Persistent High-Latitude Ocean Warming and Global Sea Level Rise Following Temporary Overshoots

As the likelihood of temporarily exceeding 1.5 °C of global warming rises, understanding the response of the ocean-climate system to overshooting this warming level is of increasing importance. Here, we apply the Adaptive Emissions Reduction Approach to the Earth System Model GFDL-ESM2M to conduct novel overshoot scenarios which temporarily exceed 1.5 °C of global warming to 2.0, 2.5 and 3.0 °C, alongside a complementary scenario that stabilizes global temperature at 1.5 °C. The simulation framework allows to isolate impacts attributable to the temperature overshoots alone, both during their peaks and after their reversals, in simulation timeframes spanning from 1861 to 2500. Our results reveal that, while global sea surface temperatures eventually retrace to 1.5 °C stabilization levels, substantial residual ocean surface warming persists regionally, particularly in the North Atlantic (regional average of up to +3.1 °C in the 3°C overshoot scenario) and the Southern Ocean (+1.2 °C).
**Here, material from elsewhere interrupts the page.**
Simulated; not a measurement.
{"formula": "TlBa2SbO6", "space_group": "Fm-3m", "property": "refractive index and optical absorption", "method": {"name": "r²SCAN by independent particles, moved to HSE06's gap, without excitons, local fields, phonons or spin–orbit coupling", "program": "dft", "known_error": "In our tests on 54 crystals with direct gaps over 1.2 eV, it missed the refractive index measured below the gap by 3% on average, while Abbe numbers were about a quarter too high, and absorption near the edge was often only half the measured."}, "notes": ["The onsets share the error of HSE06's gap. In our tests on 31 oxides and halides of Zn, Cd, Ga, In, Ge, Sn or Sb, HSE06's gap was nearly always narrower than the measured one, by 0.55 eV on average."], "caution": "Some of these results are doubtful; see the notes after them.", "values": {"refractive_index_at_long_wavelengths": 2.16, "electronic_permittivity": 4.66, "refractive_index_at_589_nm": 2.28, "abbe_number": null, "onset_of_direct_absorption_at_1_per_μm_eV": 1.71, "onset_above_band_gap_eV": 0.6, "onset_of_direct_absorption_at_10_per_μm_eV": 3.8, "direct_absorption_at_589_nm_per_μm": 5.8, "efficiency_of_an_ideal_solar_cell_0.5_μm_thick_by_direct_absorption_percent": 17.1}, "structure": {"cell": {"a": 8.42}, "sites": [["Tl", "4a", 0, 0, 0], ["Ba", "8c", 0.25, 0.25, 0.25], ["Sb", "4b", 0.5, 0.5, 0.5], ["O", "24e", 0.2642, 0, 0]], "relaxed_in": "r²SCAN", "starting_structure": "a calculated one from the Open Quantum Materials Database"}, "ground_state": {"method": "r²SCAN", "program": "dft", "energy_above_hull_meV_per_atom": 5, "magnetic_order": "none"}, "notes_on_the_results": {"notes": ["Every transition is moved up by 0.91 eV, which makes the least direct gap 1.12 eV, as in HSE06. That is also its band gap.", "The transition across r²SCAN's least direct gap, at Γ, is forbidden or nearly so: its Kane energy 2|p|²/m is under 0.01 eV. The first transition at that point whose mean Kane energy is 1 eV or more lies 0.60 eV higher.", "Direct absorption that is under 1 per μm, but can still matter in a thick piece, begins at the least direct gap of 1.12 eV.", "Up to 8 eV, the mean ε₂, smoothed, has peaks of 1.5 at 4.7 eV and 5.0 at 7.0 eV.", "Light of 589 nm lies above the direct gap, so the index there is the real part of a complex one, which we haven't tested and which can change fast with the wavelength. The index doesn't rise from 656 nm to 486, where it is 2.36 and 2.18, so it has no Abbe number.", "Sunlight (AM1.5G) offers 43.9 mA/cm² above the band gap of 1.12 eV, of which a film 500 nm thick on a mirror, with no reflection at its front, absorbs 23.0. With only the radiative loss of a perfect absorber with that gap, a film's efficiency would be 17.1%. That is as uncertain as the absorption near the edge.", "The shift exceeds the gap that it corrects, so the strength of the absorption near the edge is uncertain. If p, d or f levels of Tl and Sb form a band edge, spin–orbit coupling mixes them, which can brighten a weak or forbidden transition, though not one that parity forbids.", "The remaining notes are on the crystal's structure and ground state.", "The crystal lies 5 meV per atom above another structure of this formula, one built by analogy with a form of Ba₂LaSbO₆, in space group R-3.", "In r²SCAN, a gap as narrow as this crystal's is often half the real one, or less."]}, "run_times": {"this_property": ["HSE06 single point with band energies (10 atoms, 5×5×5 k-mesh, bands at 3 k-points): 41 s on 16 vCPUs (Intel Xeon).", "r²SCAN single point with independent-particle optics, 2 runs (10 atoms, 6×6×6 k-mesh): 19 s (1 k-point for the optics, 23 empty bands) and 2.2 min (42 empty bands) on 4 vCPUs.", "Together these used 21 vCPU-minutes."]}}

The residual warming is primarily attributed to the recoveries of the Atlantic and Southern Ocean meridional overturning circulation, resulting in a reversed pattern of disproportionate surface warming in low-latitude oceans found during the transient peak of the overshoot. Excess subsurface heat storage in low and mid-latitudes furthermore prevents steric sea level rise from reverting to 1.5 °C stabilization levels in any overshoot scenario, with sea level remaining up to 32 % higher in the 3 °C overshoot scenario. Both peak overshoot impacts and persistent changes following overshoot reversal bear significant implications for future assessments of coastlines, regional climates, marine ecosystems, and ice sheets.